I'm cross-posting this from the Nerd Corner 🤓
The Department of Energy (DOE) published its latest National Transmission Needs Study (here's also the last version from a year ago). It's basically DOE's effort to identify how much more transmission (and planning) we need around the USA. Some key findings:
- The total transmission system of the contiguous United States will need to expand to 2.1 to 2.6 times the size of the 2020 system by 2050 and interregional transmission needs to grow 1.9 to 3.5 times.
- Interregional coordination to meet resource adequacy, using both existing and new transmission, can save the U.S. electricity system hundreds of billions of dollars.
- Accelerating transmission deployment beyond historical rates reduces power system CO2 emissions by 10 to 11 billion metric tons (43% to 48%) through 2050.
- More electricity demand (from electrification, data centers, AI, etc.) means more need for transmission and more emissions savings.
And in a scenario where we meet our net zero emissions by 2050 Paris commitment:
- Accelerated transmission expansion leads to national electricity system cost savings of $270–490 billion through 2050.
- Approximately $1.60 to $1.80 is saved for every dollar spent on transmission.
- And again, more electricity demand means more benefits from transmission expansion.
- In this case our transmission system expands 2.4 to 3.5 times between 2020 and 2050.

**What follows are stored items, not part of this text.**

formula & symmetry & case & method & remark & result & experiment \\
\hline
ordered Sn$_{0.625}$Si$_{0.375}$ & No. 8 & - & r2SCAN meta-GGA & - & atomic volume 29.1 Å3/atom & - \\
Hf$_5$Al$_2$C$_3$ & No. 166 & - & PET-OMAD-S (machine-learned potential) & without LO-TO splitting & highest-frequency Γ mode without LO–TO splitting 606 cm-1 & - \\
WMo & R-3m & - & DFT (PBE) & - & crystallographic density D$_x$ 14.14 g/cm³; average nearest-neighbor distance 2.726 Å; a-axis lattice constant 3.003 Å; lattice parameter c 12.62 Å; minimum pair distance r$_{min}$ around W sites 2.726 Å & - \\
LuW$_6$Sn$_6$ & No. 191 & - & DFT (PBEsol) & - & atomic volume 19.2 Å3/atom & - \\
ZrTiO4 & Cmmm & -0.75% uniaxial strain along [001] & DFT (PBE) & - & atomic volume 11.8 Å3/atom & - \\
ordered Hf$_{0.5}$Zr$_{0.5}$SSe & No. 6 & +2.4% [010] uniaxial strain & r2SCAN+rVV10 & - & E(ε) − E(0) 5.162 meV/atom; uniaxial stress (tension positive) 2.885 GPa & - \\
FeCoPd2 & Fm-3m & - & DFT (PBEsol) & - & E$_f$ 0.15 eV per atom & - \\
PbSc$_2$TiO$_6$ & No. 155 & pressurized to 9 GPa & HSE06 hybrid DFT & - & calculated direct band gap 2.806 eV & - \\
Hf$_2$RhGa & No. 47 & - & WC & - & electronic DOS in a window of about ±0.2 eV centered on the Fermi energy 0.841 states/eV per atom; mean Fermi velocity ⟨v$_F$⟩ 3.881 10⁵ m/s & - \\
W$_2$MoTaS$_8$ & No. 187 & - & rev-vdW-DF2 & - & calculated energy gap 0.00 eV & - \\
Mg2CdZn5O8 & Cm & +1% biaxial strain in the (001) plane & r2SCAN meta-GGA & - & longest O–X distance (X = first-shell neighbor) 2.204 Å; (001) out-of-plane strain -1.181 % & - \\
DyCo4B (dysprosium cobalt boride) & P6/mmm, #191 & - & DFT (PBE) & - & E$_f$ -0.31 eV per atom & - \\
SbNbTe4 & Imma & - & DFT (PBEsol) & - & atomic volume 30.8 Å3/atom & - \\
YCoGa$_5$ & No. 123 & +3% (001) biaxial strain & DFT (PBE) & - & calculated energy gap 0.00 eV & unstrained YCoGa5 (P4/mmm): band gap = 0 eV (a metal, no gap) \\
PdNi2 & Immm & +2% biaxial strain in the (010) plane, other dimensions held & SevenNet-l3i5 (machine-learned potential) & - & E(ε) − E(0) 10.70 meV/atom; mean in-plane stress σ$_∥$ (positive = tensile) 6.489 GPa & - \\
NiTiF6 & Fm-3m & on the lattice of NiZrF6 & PBE+U & - & Hill shear modulus 26.91 GPa; Hill Young's modulus E$_H$ 67.58 GPa; second-order elastic constant C$_{11}$ 99.42 GPa; second-order elastic constant C$_{12}$ 19.40 GPa; second-order elastic constant C$_{44}$ 20.53 GPa; maximum local spin moment 1.848 μB & - \\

- Future inter-regional transfer capacities for many regions exceed 30% of the region’s peak demand and total interregional transfer capacity increases to 2.6 to 4.6 times the 2020 capacity by 2050.
- Constraining transmission growth results in higher cost portfolios with more nuclear generation, hydrogen, and carbon capture capacity required.

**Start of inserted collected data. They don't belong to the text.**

Simulation summary

## V3Mo(1 1 0) surface in Fm-3m, No. 225, slab thickness = 4.2 Å
HSE06 results
remark: doubtful: it includes the strain energy of another functional's geometry
surface energy: 2.86 J/m2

With revPBE, we obtain for Ni3Cu5 (No. 8) (remark: doubtful) a density of states within about 0.2 eV of the Fermi level of 0.758 states/eV per atom.
Calculations on indium antimonide-I with DFT-PBEsol yield a volume of 34.4 Å³/atom. In experiments on it, the volume is 33.85 Å³/atom (diffraction).
With SevenNet-0+D3(BJ) (machine-learned potential), we obtain for GaAlWO6 (P-421m) an elastic constant C44 of 93.44 GPa.
Calculations on ZrSiC2 (No. 186) with PET-OMAD-S (machine-learned potential) yield a volume of 13.2 Å³/atom.
With PET-MAD-S 1.6 (machine-learned potential), we obtain for wurtzite InN (P63mc) (remark: without LO-TO splitting) a highest zone-center phonon frequency of 569 cm-1. Experimentally, InN (F-43m) has a highest zone-centre phonon of 457 cm⁻¹ (film, Raman scattering).
Calculations on silicon carbide (No. 194) with revTPSS yield a formation energy of 0.31 eV/atom. Experiment gives SiC (3C, F-43m) a formation enthalpy of -64 kJ/mol.
With PBE+D3(BJ), we obtain for CdMnAsCl (No. 187) a net magnetic moment of 1.25 μB/atom.
With DFT (LDA), we obtain for VMnZn6 (No. 123) (-1.6% isotropic strain within the (001) plane) a net magnetic moment of 0.17 μB/atom.
Calculations on ordered InSe0.75S0.25 (No. 160) (under an applied pressure of 2 GPa) with hybrid DFT (HSE06) yield a calculated band gap of 0.88 eV.
With MACE-MPA-0+D3(BJ) (machine-learned potential), we obtain for ordered Sn0.5Ge0.5O2 (No. 31) (under uniaxial strain of +1.5% in the [100] direction) an energy relative to the unstrained cell of 2.098 meV/atom and a uniaxial stress, positive in tension of 4.091 GPa.
With PBE+D3, we obtain for CdCl2 (P-3m1) a mean electronic relative permittivity of 3.491, a long-wavelength refractive index (mean over directions) of 1.869 and a birefringence (extraordinary less ordinary index) of -0.177. In experiments on CdCl2 (R-3m), the refractive index is 1.714 (at 589 nm, least principal value).
Calculations on ordered Si0.5Ge0.25Sn0.25 (No. 156) (under uniaxial strain of -1.6% in the [11-20] direction) with DFT-PBE yield a volume of 24.7 Å³/atom.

So basically we're going to need to more than double our existing transmission capacity by 2050, and to reach net zero probably triple it. Inter-regional transmission capacity will similarly need to at least double and maybe more than quadruple by 2050. The more transmission we can build, the easier and cheaper it will be to deploy clean energy and reduce climate and air pollution. If we're too slow to build out our transmission system, we'll have to rely on more expensive solutions to curb emissions.
It also shows that the BIG WIRES target of reaching around 30% of peak demand inter-regional transfer capacity is a good one, and many regions should try to exceed that number.

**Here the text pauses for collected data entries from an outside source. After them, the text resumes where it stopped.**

Calculated properties

[r2SCAN molecular dynamics] NH₂- and NH-containing a-Si₃N₄ in a rearranged atomic configuration, one impact of a neutral 35 eV Ar atom, incident along the normal, aimed at a point 0.1 Å from the middle of the widest gap between the top atoms, on a line that passes 1.87 Å from H 2.1 Å below the top and 0.54 Å from N 3.1 Å below the top, slab at 0 K (remark: the total energy wasn't well conserved; one trajectory, not a mean; a learned potential made the glass): maximum recoil energy of any Si target atom = 1.76 eV, maximum recoil energy of any N target atom = 12.34 eV, maximum recoil energy of any H target atom = 2.04 eV
[HSE06 on r2SCAN geometries] InGaZnO4 (R3m) with Ti on 11.1% of the Ga sites (1.4×10²¹ cm⁻³), crystal with Ga and Zn in separate layers, periodic array of neutral dopants, at the undoped r2SCAN lattice, no spin-orbit coupling (remark: not checked against measurements): doping-induced valence band edge shift (aligned at the host cores) = -0.073 eV, Bloch character retained by the valence band edge = 95 %, projection of the VBM state onto Ti = 0.3 %, host-core-aligned shift of the conduction band minimum (CBM) with doping = -0.065 eV, unfolded spectral weight of the conduction band minimum = 98 %, proportion of the CBM wavefunction residing on Ti = 0.7 %
[r2SCAN+rVV10] Hf(MeCp)2Me(OMe) adsorbed on α-cristobalite SiO2(101) with 4.9 single silanols per nm², coverage 0.61 per nm², intact: adsorbate net charge from Bader analysis = 0.07 e, VL shift upon adsorption = -0.44 eV
[transition-state theory on r2SCAN+rVV10] Ru (0001), bare, reaction Ti(NMe2)4 → Ti(NMe2)3* + NMe2* (Ti(NMe2)4 = tetrakis(dimethylamido)titanium) at a full inhibitor layer of acetylacetone (enol) (bound by Hacac → C5H7O2* + ½ H2; 2.5 per nm²), less one molecule per cell,, supercell area 1.57 nm², p_gas = 10 Pa (remark: not checked against measurements; from a constrained structure, not a true saddle; the inhibitors move aside, over an unknown barrier; with estimated vibrations): base-10 logarithm of the Arrhenius A factor for reaction from the adsorbed precursor state in s⁻¹ at 250 °C = 8.1, log10 of the first-order rate constant for reaction of the adsorbed species, in s⁻¹, at 250 °C = -12.3
[r²SCAN] orthorhombic disilicon dinitride oxide (Cmc2₁), Mn replacing Si, ground-state configuration in each charge state (remark: not checked against measurements): acceptor level (0/−) above Ev = 1.97 eV, rate of change with pressure of ET − EV for the (0/-1) level = 41 meV/GPa, pressure coefficient of the (0/-1) transition level relative to the conduction band, as depth below the CBM = 25 meV/GPa
[r²SCAN] cubic silicon (Fd-3m), under [111] uniaxial tensile stress: min. phonon freq. (15% tensile strain, small-supercell q-points, excl. Γ acoustic modes, imaginary if < 0) = 4.18 THz
[HSE06 on r2SCAN+rVV10 geometries] wurtzite-type GaN with gadolinium substituted on 16.7% of the cation sites, (0001) film, -3% biaxial strain, one Ga₄₀Gd₈N₄₈ SQS, lowest-barrier unconstrained switching path found, 48 f.u. (remark: 4f levels left out): theoretical E_gap (at the transition state) = 2.90 eV
[r2SCAN+rVV10//PBE0-D3(BJ)] gas-phase reaction Al(CH3)I2 → AlI + CH3I (remark: not checked against measurements): ΔH_rxn at 298 K = 279.6 kJ mol⁻¹
[scalar-relativistic r2SCAN] an isolated pair of neutral Br and Nb atoms, lowest electronic state found: E(next) − E(lowest) for the electron configurations found at R = 1.6 Å = 0.25 eV, E(next) − E(lowest) for the electron configurations found at R = 1.8 Å = 0.21 eV, E(next) − E(lowest) for the electron configurations found at R = 2 Å = 0.53 eV, E(next) − E(lowest) for the electron configurations found at R = 2.2 Å = 0.35 eV
[RPBE//rev-vdW-DF2] surface reaction NH(ads) → H(ads) + N(ads) on Al-terminated Al₃Ti(110) (remark: not checked against measurements): ΔrE for separately adsorbed species = 0.56 eV
[PBEsol on rescaled r2SCAN geometries] hexagonal molybdenum phosphide (P-6m2), hydrogen trapped by the phosphorus vacancy, H coordination: 3 Mo + 1 P, incl. E_f of the P vacancy, μ_H from H₂(g), μ_P from elemental P (remark: not checked against measurements): solution energy E_sol excluding zero-point energy = 2.72 eV, impurity solution energy after r2SCAN zero-point correction = 2.72 eV
[r2SCAN + T-matrix and Boltzmann transport] zincblende boron phosphide (F-43m), Si replacing P, net charge -1 per defect, number density 1 x 10^20/cm^3, scattering by free charge carriers excluded (remark: this method missed its lab check on dopants that give free carriers; the change in the bonds probably reaches beyond the atoms calculated): lattice thermal conductivity at 300 K with defect scattering from the mass difference only = 466 W/(m K), lattice thermal conductivity κL at 300 K including only the force-constant perturbation of the defect = 436 W/(m K)
[LDA] planar-constrained hexagonal h-GaN with 4.17% of the cations replaced by Ca and 4.17% by Si, 0 GPa, Ga₄₄Ca₂Si₂N₄₈ quasirandom supercell, single configuration (remark: the same calculation in HSE06 missed its lab check): theoretical E_gap (counting any defect levels) = 1.63 eV
[r2SCAN on r2SCAN+rVV10 geometries] amorphous SiCN:H with a hydrogen content of 39 at.% (simulation cell Si₃₆N₂₂C₂₈H₅₄), one N2 molecule, at the bottleneck of one simulation cell, centered 1.78 Å from the nearest atom of the unperturbed glass, shortest guest–host contact N···H 2.41 Å (remark: not checked against measurements; the glass is a bond-switching model; the top is approximate, as no saddle converged): activation energy for permeation, from the gas phase to the top of the easiest path through the glass = 0.34 eV, diffusion energy barrier ΔE_diff (top of the easiest pathway through the glass, with the lowest-energy site as zero) = 0.40 eV
[CCSD(T)//ωB97X-D3(BJ)] dissociative electron attachment to gas-phase SiF₂(NH₂)₂ forming NH₂⁻ and SiF₂(NH₂) (remark: not checked against measurements): Eth (thermochemical, 0 K) = 4.34 eV
[ωB97M-V//ωB97X-D3(BJ)] the gas-phase dissociation Ge(O)Me2⁻ → GeMe2⁻ + O (remark: not checked against measurements): dissociation energy D_0 = 4.86 eV
[PBEsol on r2SCAN+rVV10 geometries] unsupported (100) nanosheet comprising 8 cationic layers of t-ZrO₂ (P42/nmc), Miller indices based on a 3.6 × 3.6 × 5.2 Å unit cell, relaxed in-plane lattice constants, areas taken before relaxation, unpassivated (remark: not checked against measurements; the film left that phase as it relaxed, and what it became depends on the search): surface excess energy per unit area relative to the parent crystal, averaged over both sides = 0.793 J m⁻², total energy relative to the bulk m-phase (P21/c) = 310.2 meV per cation, abs. face-to-face vacuum-level offset = 0.00 eV
[ωB97M-V without VV10//ωB97X-D3(BJ)] gaseous TiOF2, name: difluorooxotitanium: μ = 1.15 D
[rev-vdW-DF2] one Hf atom filling a single Ru vacancy 1.3 Å beneath the Al-terminated (100) facet of RuAl: height h of Hf above the top atoms of the bare surface = -1.34 Å, deviation of the hafnium atom from the regular lattice position = 0.08 Å, Hf–Ru nearest-neighbour distance = 2.74 Å, Hf–Al nearest-neighbour distance = 2.75 Å, Hf Bader charge = 1.02 e, greatest distance moved by a host atom = 0.28 Å
[ωB97M-V without VV10//ωB97X-D3(BJ)] gaseous ZnMe(NEt2), name: (diethylamido)(methyl)zinc (remark: not checked against measurements): isotropic static electronic polarizability = 14.8 Å3
[r2SCAN-D4/SMD//B3LYP-D4] aqueous cleavage of the Zn-O bond of Zn(OH)(H2O)2-OSn(OH)3 (a cluster model of an oxide of In, Ga, Zn or Sn, such as IGZO or ITO) by F⁻, 3 additional explicit waters, etchant concentration 1 mol/L, via initial coordination of the entering group to the metal (remark: this method missed its lab check; the change with temperature is unreliable; the metal has fewer neighbors than in many solids, so may react far more easily than its film; the metal may hold too few waters; ωB97M-V's barriers on metals are below measured ones; forms with a further bridge, which can be much lower, were left out): base-10 logarithm of the per-bond Eyring rate in s⁻¹ at 80 °C and an etchant concentration of 1 mol L⁻¹ = 7.5
[RPBE on rescaled r2SCAN geometries] Rh (Fm-3m), free-standing 1.21 nm diameter [100] nanowire, 32 atoms per repeat (remark: not checked against measurements): energy per atom relative to the bulk crystal at 0 K = 0.654 eV/atom, excess energy per unit nominal surface area at 0 K = 2.25 J m⁻²
[HSE06 (partly with r2SCAN force constants) + T-matrix and Boltzmann transport] zincblende gallium(III) phosphide (F-43m), As replacing Ga, charge-neutral (remark: the same calculation in r2SCAN missed its lab check; from a small supercell, whose images affect the defect strongly; the force constants are rough): lattice thermal conductivity (LTC) with 1 × 10^17 defects/cm^3 at T = 300 K = 109 W/(m K), lattice thermal conductivity at 300 K for a defect concentration of 1 × 10¹⁸ cm⁻³ = 90.0 W/(m K), lattice heat conductivity for 1 × 10¹⁹ defects per cubic centimeter at 300 K = 56.5 W/(m K), lattice thermal conductivity at 300 K for a defect concentration of 1 × 10²⁰ cm⁻³ = 27.8 W/(m K), lattice thermal conductivity (LTC) with 1 × 10^21 defects/cm^3 at T = 300 K = 9.68 W/(m K)
[r²SCAN] amorphous InGaZnO4 (cooled at 3 K/ps), O atom (bonded to 3 In and 1 Ga; 2.94 Å from the defect) at an O vacancy (charge +2; the missing O was bonded to 1 In, 1 Ga and 2 Zn; nearest metals Zn at 2.1 Å, Zn at 2.3 Å, In at 2.5 Å, Zn at 3.0 Å and Ga at 3.1 Å) (remark: not checked against measurements; a learned potential made the glass; includes a lasting rearrangement of the glass; without the cell's charged background, about 0.2 eV higher per unit of positive charge; with the core hole its sign may differ): initial-state O 1s core-level binding energy shift relative to the O average in the defect-free film = 0.06 eV, initial-state O 1s core-level shift (CLS) from the same atom's binding energy in the pristine structure = -0.16 eV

Most importantly, it shows that as we've been saying, the transmission provisions in the Energy Permitting Reform Act are very good and important in meeting our climate commitments and saving money! 🤓
One other point worth making, noted in this report:
Peaking power plant capacity could be reduced by 68 GW by 2041 relative to a restricted transmission future, reducing pollution that disproportionately impacts disadvantaged communities across the country.
In other words, if we can build more transmission lines, we can connect more clean power to the grid and rely less on natural gas ‘peaker’ plants that produce relatively high pollution, and that are located disproportionately near historically disadvantaged communities. That means the Energy Permitting Reform Act would significantly improve environmental health and justice in these historically disadvantaged communities 🤓
@Dana Nuccitelli thank you as always for the amazing work you do to identify pertinent new information and present it to us in a format we can digest and understand! This report is highly pertinent to my state right now, and will be useful to share with our members, other groups working in the energy space, and grasstops leaders. CCL staff providing volunteers with this type of information really helps our “brand”.